_Directions_
A – List every shard name that the 1.4 documentation commit passes to create_session.configure, each with the database variable it is bound to.
B – Which version of zzzeeksphinx does the 1.4 documentation commit say will be used?
C – Please say whether each of these statements agrees with the 1.4 documentation commit, answering yes or no and quoting the deciding words: (i) The 2.0 migration guide has already become a migration guide instead of an architecture doc. (ii) The file examples/sharding/attribute_shard.py is deleted. (iii) The alchemist already has a name.

_Study text_
====================
Documentation updates for 1.4

* major additions to 1.4 migration doc; removed additional
  verbosity regarding caching methodology and reorganized the
  doc to present itself more as a "what's changed" guide

* as we now have a path for asyncio, update that doc so that
  we aren't spreading obsolete information

* updates to the 2.0 migration guide with latest info, however
  this is still an architecture doc and not a migration guide
  yet, will need further rework.

* start really talking about 1.x vs. 2.0 style everywhere.  Querying
  is most of the docs so this is going to be a prominent
  theme, start getting it to fit in

* Add introductory documentation for ORM example sections as these
  are too sparse

* new documentation for do_orm_execute(), many separate sections,
  adding deprecation notes to before_compile() and similar

* new example suites to illustrate do_orm_execute(),
  with_loader_criteria()

* modernized horizontal sharding examples and added a separate
  example to distinguish between multiple databases and single
  database w/ multiple tables use case

* introducing DEEP ALCHEMY, will use zzzeeksphinx 1.1.6

* no name for the alchemist yet however the dragon's name
  is Flambé

Change-Id: Id6b5c03b1ce9ddb7b280f66792212a0ef0a1c541

1 files changed, 0 insertions, 299 deletions

diff --git a/examples/sharding/attribute_shard.py b/examples/sharding/attribute_shard.py
deleted file mode 100644
index 7b8f87d90..000000000
--- a/examples/sharding/attribute_shard.py
+++ /dev/null
@@ -1,299 +0,0 @@
-import datetime
-
-from sqlalchemy import Column
-from sqlalchemy import create_engine
-from sqlalchemy import DateTime
-from sqlalchemy import Float
-from sqlalchemy import ForeignKey
-from sqlalchemy import inspect
-from sqlalchemy import Integer
-from sqlalchemy import String
-from sqlalchemy import Table
-from sqlalchemy.ext.declarative import declarative_base
-from sqlalchemy.ext.horizontal_shard import ShardedSession
-from sqlalchemy.orm import relationship
-from sqlalchemy.orm import sessionmaker
-from sqlalchemy.sql import operators
-from sqlalchemy.sql import visitors
-
-
-echo = True
-db1 = create_engine("sqlite://", echo=echo)
-db2 = create_engine("sqlite://", echo=echo)
-db3 = create_engine("sqlite://", echo=echo)
-db4 = create_engine("sqlite://", echo=echo)
-
-
-# create session function.  this binds the shard ids
-# to databases within a ShardedSession and returns it.
-create_session = sessionmaker(class_=ShardedSession)
-
-create_session.configure(
-    shards={
-        "north_america": db1,
-        "asia": db2,
-        "europe": db3,
-        "south_america": db4,
-    }
-)
-
-
-# mappings and tables
-Base = declarative_base()
-
-# we need a way to create identifiers which are unique across all databases.
====================
_The data_
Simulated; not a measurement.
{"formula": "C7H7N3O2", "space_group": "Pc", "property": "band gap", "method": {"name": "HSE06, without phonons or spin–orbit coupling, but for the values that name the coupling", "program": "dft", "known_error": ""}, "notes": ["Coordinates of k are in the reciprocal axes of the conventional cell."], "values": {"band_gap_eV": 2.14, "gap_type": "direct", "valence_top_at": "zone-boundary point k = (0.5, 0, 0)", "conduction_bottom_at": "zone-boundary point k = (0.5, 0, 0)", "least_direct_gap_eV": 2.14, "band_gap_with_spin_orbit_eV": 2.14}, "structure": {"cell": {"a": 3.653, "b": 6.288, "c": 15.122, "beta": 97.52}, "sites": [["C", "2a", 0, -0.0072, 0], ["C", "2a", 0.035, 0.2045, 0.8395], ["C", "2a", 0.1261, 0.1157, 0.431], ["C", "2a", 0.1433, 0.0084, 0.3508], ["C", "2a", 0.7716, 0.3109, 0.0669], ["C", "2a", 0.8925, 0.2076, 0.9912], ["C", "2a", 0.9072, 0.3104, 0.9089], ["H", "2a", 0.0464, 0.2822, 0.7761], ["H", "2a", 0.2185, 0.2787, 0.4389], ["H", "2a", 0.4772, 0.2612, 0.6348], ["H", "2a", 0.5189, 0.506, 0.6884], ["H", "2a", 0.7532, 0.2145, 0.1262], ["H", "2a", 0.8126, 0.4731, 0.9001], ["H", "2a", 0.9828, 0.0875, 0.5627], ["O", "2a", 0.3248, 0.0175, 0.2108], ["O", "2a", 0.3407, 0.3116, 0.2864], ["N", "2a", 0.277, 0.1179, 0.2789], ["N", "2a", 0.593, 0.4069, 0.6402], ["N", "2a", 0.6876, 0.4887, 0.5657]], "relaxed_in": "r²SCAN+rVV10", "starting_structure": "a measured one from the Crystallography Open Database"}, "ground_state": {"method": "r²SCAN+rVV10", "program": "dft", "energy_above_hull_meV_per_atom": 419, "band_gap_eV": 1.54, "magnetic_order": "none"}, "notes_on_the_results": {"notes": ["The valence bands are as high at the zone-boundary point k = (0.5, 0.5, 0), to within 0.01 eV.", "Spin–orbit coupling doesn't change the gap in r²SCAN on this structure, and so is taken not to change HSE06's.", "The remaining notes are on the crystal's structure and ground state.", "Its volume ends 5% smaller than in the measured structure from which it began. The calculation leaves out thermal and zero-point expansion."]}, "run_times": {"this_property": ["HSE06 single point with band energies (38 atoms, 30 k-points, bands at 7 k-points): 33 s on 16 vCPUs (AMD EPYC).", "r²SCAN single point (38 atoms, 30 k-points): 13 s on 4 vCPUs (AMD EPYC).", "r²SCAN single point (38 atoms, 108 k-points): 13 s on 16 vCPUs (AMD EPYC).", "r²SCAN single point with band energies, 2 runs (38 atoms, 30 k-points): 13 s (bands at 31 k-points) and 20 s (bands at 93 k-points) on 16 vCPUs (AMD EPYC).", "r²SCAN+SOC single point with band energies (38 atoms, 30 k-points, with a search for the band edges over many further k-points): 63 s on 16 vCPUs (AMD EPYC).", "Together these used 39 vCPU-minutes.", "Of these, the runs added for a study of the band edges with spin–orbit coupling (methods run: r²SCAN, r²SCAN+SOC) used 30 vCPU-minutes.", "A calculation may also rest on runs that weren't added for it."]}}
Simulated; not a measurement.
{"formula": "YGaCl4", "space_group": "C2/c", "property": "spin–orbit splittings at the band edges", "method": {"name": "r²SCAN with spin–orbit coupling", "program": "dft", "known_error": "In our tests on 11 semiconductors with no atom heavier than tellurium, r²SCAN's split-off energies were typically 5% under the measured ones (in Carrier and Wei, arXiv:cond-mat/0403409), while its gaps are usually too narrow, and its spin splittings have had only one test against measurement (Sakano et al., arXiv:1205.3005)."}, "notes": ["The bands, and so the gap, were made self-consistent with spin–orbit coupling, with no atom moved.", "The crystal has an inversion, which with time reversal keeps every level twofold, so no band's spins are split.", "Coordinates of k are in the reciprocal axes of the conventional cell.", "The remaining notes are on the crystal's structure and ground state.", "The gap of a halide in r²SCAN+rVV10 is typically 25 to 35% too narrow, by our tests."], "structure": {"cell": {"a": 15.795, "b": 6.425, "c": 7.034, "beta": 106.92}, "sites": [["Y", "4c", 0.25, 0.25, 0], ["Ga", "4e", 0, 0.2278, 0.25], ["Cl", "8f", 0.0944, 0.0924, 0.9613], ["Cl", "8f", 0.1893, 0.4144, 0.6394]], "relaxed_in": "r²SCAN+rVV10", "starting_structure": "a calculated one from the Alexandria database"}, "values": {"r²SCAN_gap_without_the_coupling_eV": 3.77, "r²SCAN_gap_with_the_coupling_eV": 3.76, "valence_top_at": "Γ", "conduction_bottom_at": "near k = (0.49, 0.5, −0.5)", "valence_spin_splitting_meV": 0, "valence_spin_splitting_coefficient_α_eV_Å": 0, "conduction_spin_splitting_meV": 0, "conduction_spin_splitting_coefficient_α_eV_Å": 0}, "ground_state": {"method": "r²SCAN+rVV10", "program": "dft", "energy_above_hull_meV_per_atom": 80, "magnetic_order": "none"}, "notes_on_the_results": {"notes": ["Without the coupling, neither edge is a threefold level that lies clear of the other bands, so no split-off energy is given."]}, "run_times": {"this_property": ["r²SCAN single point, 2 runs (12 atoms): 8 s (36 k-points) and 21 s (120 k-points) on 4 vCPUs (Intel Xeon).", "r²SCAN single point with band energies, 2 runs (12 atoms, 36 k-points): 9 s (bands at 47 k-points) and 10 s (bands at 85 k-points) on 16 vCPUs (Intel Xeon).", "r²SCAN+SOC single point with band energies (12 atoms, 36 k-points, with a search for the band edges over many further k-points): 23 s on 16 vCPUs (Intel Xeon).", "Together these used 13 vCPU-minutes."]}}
====================
_Solutions to the tasks_
A –
- "north_america": db1
- "asia": db2
- "europe": db3
- "south_america": db4

B – 1.1.6

C –
(i) No: "still an architecture doc and not a migration guide"
(ii) Yes: "deleted file mode 100644"
(iii) No: "no name for the alchemist yet"